I spent one year working as a Consultant for a company called Digora where I have had great time and learnt a lot with all the different consultants, Laurent Leturget made me felt guilty not to blog ( laurent-leturgez.com ) !

Anyway, I discovered lately that it is now really simple to protect a single instance with “Cold failover” technique  through the Grid Infrastructure. Before discovering this technique, it was not this easy. There was an article on Oracle blogs talking about an equivalent technique :
https://blogs.oracle.com/xpsoluxdb/entry/clusterware_11gr2_setting_up_an_activepassive_failover_configuration

Compared to this post, the new technique can’t be much easier, there are 2 commands :

- Check the current properties of your database - dbtest here
 crsctl status resource ora.dbtest.db -p
- Change the placement to FAVORED for your database
 crsctl modify resource ora.dbtest.db -attr "PLACEMENT=favored"
- Change the list of HOSTs that can receive the instance of your database (here host1 or host2)
 crsctl modify resource ora.dbtest.db -attr "HOSTING_MEMBERS=host1 host2"
- Check back the new properties of your database - dbtest here
 crsctl status resource ora.dbtest.db -p

If you want your client connection to be handle the failover automatically and the SCAN listener to be aware of the host change, you need to modify your remote_listener parameter so that it points to the SCAN address of our GI setup

sqlplus / as sysdba 
alter system set remote_listener="host-scan:1521" scope=both;

That’s it !!

You now have a single-instance database that is protected again hardware failure. So next question is why using this technique when you can use the RAC-One Node and what are the differences ?

- Reason – Cost
This is no additional cost and no extra licence compared to the RAC-One Node solution and moreover, you can use this technique with a Standard Edition database.
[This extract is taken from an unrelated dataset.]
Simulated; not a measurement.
{"formula": "CuMnRuO6", "space_group": "C2/c", "property": "altermagnetism and spin splitting", "method": {"name": "r²SCAN+U (U = 3 eV on Cu and 1.7 eV on Mn)", "program": "dft", "known_error": "Its classing of a given order agreed with a second analysis for all 137 antiferromagnets in our tests, so it is as sure as the calculated order and structure."}, "notes": ["These values belong to the calculated collinear order, which may well not be the real one, and another order would have others.", "The remaining notes are on the crystal's structure and ground state.", "r²SCAN+U can choose the wrong magnetic order, or give one to a crystal that really has none.", "With a U, an order of the d orbitals can distort a crystal far more than it really does."], "caution": "The crystal's structure or ground state is in some doubt; see the notes after the results.", "structure": {"cell": {"a": 4.84, "b": 8.704, "c": 8.725, "beta": 90.97}, "sites": [["Cu", "4a", 0, 0, 0], ["Mn", "4e", 0, 0.3563, 0.25], ["Ru", "4e", 0, 0.6828, 0.25], ["O", "8f", 0.1532, 0.4839, 0.8684], ["O", "8f", 0.1808, 0.1563, 0.87], ["O", "8f", 0.1806, 0.2023, 0.3642]], "relaxed_in": "r²SCAN+U (U = 3 eV on Cu and 1.7 eV on Mn)", "starting_structure": "a calculated one from the Alexandria database"}, "values": {"is_altermagnet": false, "largest_spin_moment_within_a_sphere_μB": 2.5, "best_other_order_less_best_altermagnet_meV_per_magnetic_atom": -26}, "ground_state": {"method": "r²SCAN+U", "program": "dft", "energy_above_hull_meV_per_atom": 67, "magnetic_order": "antiferromagnetic", "kind_of_order_is_decided_in_this_method": false}, "notes_on_the_results": {"notes": ["In the calculated order, spins are opposed in 2/3 of the Mn–Ru pairs at 2.85 Å and in all of the Cu–Mn pairs at 3.46 Å. The real crystal's pattern can be another.", "It isn't an altermagnet, since a translation takes one spin's atoms to the other's, which makes the two spins' bands the same at every k-point. Of the orders that were searched, the best altermagnet lies 26 meV per Cu or Mn or Ru atom higher. That compares the best order of each sort on the structure and k-points of the search's rougher runs, and so leaves out what each gains by relaxing.", "The remaining notes are on the crystal's structure and ground state.", "The crystal's relaxation began in space group P-31c with 18 atoms in the primitive cell, and didn't keep that symmetry.", "The magnetic order is undecided, since the lowest states are too close to rank with confidence.", "The crystal comes out as a metal with its U, which suits insulators: a U favours moments, and an order of charges or orbitals that would open a gap can be missed.", "The ground state leaves out spin–orbit coupling, which is strong on Ru, and can change or remove the moments, and with them the order and any gap."]}}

- Difference 1 – No RAC feature

Compared to the RAC-One Node solution, the database cannot failover smoothly to the other host (online failover). When you use RAC-One Node, if you choose in advance that you want to failover to another host (host2), you can use the following command :

srvctl relocate database -d dbtest -n host2 -v

When you launch this command, while they are some active transactions on the first host, the instance will be up and one second instance will start on the future host, so you are in the case of RAC features since both instances are up at the time, that’s why we have 2 redolog threads and 2 undo on RAC-One Node configuration.

If you want to learn more on RAC One Node, Marcin Przepiorowski has a serie on the subject (http://oracleprof.blogspot.fr/2009/12/oracle-rac-one-node-part-1.html)

If you try to use the relocate command with “poor’s man” failover solution, you’ll get this error :
   PRCD-1027 : Failed to retrieve database orcltest
   PRCD-1146 : Database orcltest is not a RAC One Node database

- Difference 2 – No native support in Cloud Control 12c

If you want to add this database to your beloved Cloud Control, you will need to add a wee extra script in case of failover so that CC12c can know it has to connect to the new host, here is an example below. If needed I wrote a script which handle this automatically (ask for it).

- Step 1 : create blackout (better but not compulsary)

emcli create_blackout -name="relocating active passive targets" -add_targets=${DB_NAME}_${INSTANCE_NAME}:oracle_database -schedule="frequency:once;duration:0:30" -reason="DB relocate"

- Step 2 – relocate the target from host1 to host2

emcli relocate_targets -src_agent=${SERVER_SOURCE}:3872 -dest_agent=${SERVER_DEST}:3872 -target_name=${DB_NAME}_${INSTANCE_NAME} -target_type=oracle_database -copy_from_src -force=yes -changed_param=MachineName:${VIP_NAME}

- Step 3 : stop blackout

emcli stop_blackout -name="relocating active passive targets"

- Difference 3 - No “Omotion like” relocation

At the beginning, RAC-One Node was named “Omotion“, it could be used almost as “Vmotion” from Vsphere. In the configuration using the Grid Infrastructure, you can only failover if you shutdown the host or shutdown the instance down on host1 and start it again on the second host :

-- From Host 1
srvctl stop database -d dbtest
-- From Host 2
srvctl start database -d dbtest -n host2

You are now ready to test this out !! This is amazing how Oracle handle this configuration, even if you delete the spfile from host1, the GI will recreate it automatically.

Hope this helps. I did not find any blog article talking about this type of configuration so this is my first contribution to the Oracle community from which I learned so much.